Firstly, a review of previous isotope investigations had been performed to identify key knowledge gaps. A preliminary investigation was performed in 2018, collecting samples from source to tap. Following this, a two-year sampling of water sources (i.e. precipitation, surface water and groundwater) was conducted. Additionally, extensive tap water sampling was carried out across Ljubljana. It was complemented by a 24-hour sampling experiments to analyse temporal variations in tap water composition.

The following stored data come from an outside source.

compound, space group, method, result
Pt6BFe2, C2/m, ML-DFT-r2SCAN, least unscreened plasma energy over polarisations 3.97 eV
Y2AgSn4Au4, P4/mmm, ML-DFT-r2SCAN, absorption of a small sphere in water (400 to 700 nm) 14.0 μm²/μm³
Cs2WSeBr5, "I4mm, no. 107", ML-r2SCAN+U+rVV10, estimated least direct gap 1.37 eV
CaAg3, P63/mmc, ML-DFT-r2SCAN, permittivity at 633 nm (ε2) 5.8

{"compound": "Sr5Sb3As6O", "space_group": "P3", "method": "ML-r2SCAN+rVV10", "Drude plasma energy ħΩ_p [eV]": 1.54}
{"compound": "YIr2In2C", "space_group": "I4/mmm", "system": "In and Ir on each other's sites, charge: 0", "method": "ML-r²SCAN", "total energy change on exchanging the positions of two nearby atoms [eV]": 2.37}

# Properties predicted by machine learning for real and hypothetical materials (not simulated directly)

ML-DFT (r2SCAN) run on Ti4Pt3La (P4/mmm) finished: bare intraband plasma frequency ħω_p = 3.5 eV
ML-DFT (r2SCAN) run on Ni1 Ru1 Sc1 Si1 (Pmm2) finished: bare intraband plasma frequency ħω_p = 3.9 eV
ML-DFT (r2SCAN) run on Ga1 Ge1 Rh2 (P4/mmm) finished: bare intraband plasma frequency ħω_p = 5.7 eV
ML-DFT (r2SCAN) run on Ga5 Sb2 (C2/c) finished: bare intraband plasma frequency ħω_p = 5.0 eV
ML-DFT (r2SCAN) run on Ga2 Hf6 Ru1 (P-62m) finished: bare intraband plasma frequency ħω_p = 3.5 eV
ML-DFT (r2SCAN) run on Au1 Cu1 La3 P4 Zn2 (P-4m2) finished: bare intraband plasma frequency ħω_p = 3.1 eV
ML-DFT (r2SCAN) run on BaPd2P3 (P21/c) finished: bare intraband plasma frequency ħω_p = 1.6 eV
ML-DFT (r2SCAN) run on Co15 Ni2 Sc1 Sn5 (P3m1) finished: bare intraband plasma frequency ħω_p = 3.3 eV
A fitted model's guesses for materials that may not exist:

[ML-r2SCAN] Ca4RhAg3 (R-3m): hydrostatic bulk modulus = 47 GPa
[ML-r2SCAN] Y5Cu4As (P4/mmm): hydrostatic bulk modulus = 77 GPa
Estimates, from a fitted model

# ML-estimated enthalpy of formation from the elements [eV atom⁻¹]; ML-estimated thermal conductivity [W/(cm K)]
ScRu0.95Os0.05Ge (space group P-62m) | -0.84 0.099
Ag2BiO4 | -0.53 0.0122
Na5PC2S8 | -0.79 0.0108
RhZr3 | -0.52 0.0307
Ga1.91Sc0.09O3 | -2.33 0.074
SnAg8Te6 (space group F-43m) | -0.17 0.00287
Ga2Ti | -0.44 0.274
DyI4 | -1.33 0.0069
Cd2Ho | -0.38 0.270
SrS2O6 | -2.05 0.0181
CsS0.25O1.62 | -1.65 0.0071
Al2GeO5 | -2.93 0.085
Yb5Ni2 | -0.23 0.0225
K3BN2 | -0.59 0.0246
W4S11 | -0.56 0.112
Lu4AlPd | -0.54 0.056
phosphorus pentasulfide | -0.24 0.0358
cadmium nitride | 0.25 0.065
CaDyCl5 | -2.63 0.0110
Zn2Se (space group I4/mmm) | -0.44 0.074
disodium cyanamide | -0.51 0.062
ZnY2S4 | -1.99 0.0311
Sn3Pd5 | -0.63 0.165
Gd2Sc3FeO9 | -3.51 0.0287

Hf₂Zr₃Nb₃N₈ (No. 229) by ML-r²SCAN => K_0 288 GPa
Li3Pd16Zn29 (R32) by ML-r²SCAN => K_0 120 GPa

Key findings include the characterization of water sources, changes in source contributions and the influence of climate on water isotopes. The study revealed unique isotopic fingerprints of different sources, despite the isotopic signal range being narrow due to the limited size of the Ljubljana catchment. Isotopic and hydro-chemical analyses revealed dynamic interactions between precipitation, surface water and groundwater. Source contributions were shown to vary over time. Isotopic data correlated with climate variations, indicating that future climate projections could significantly impact the isotopic composition of water sources. Potential changes in groundwater recharge dynamics were implied by observation of longer mean residence times of surface water. The study also found that the isotopic composition of tap water reflected the mixed contributions from different wellfields, providing insights into the water supply system's structure and operation. Seasonal and hourly variations in tap water isotopes highlighted the dynamic nature of water distribution and the influence of management practices. The research identified the potential for using isotope data in combination with concentration of certain elements as proxies for water source mixing ratios.
The research provides valuable data for water managers by offering insights into water dynamics in urban areas and contributing to strategic planning of water infrastructure. The thesis also emphasizes the need for continuous, long-term monitoring of water sources and the publication of data to ensure transparency and reproducibility in scientific research.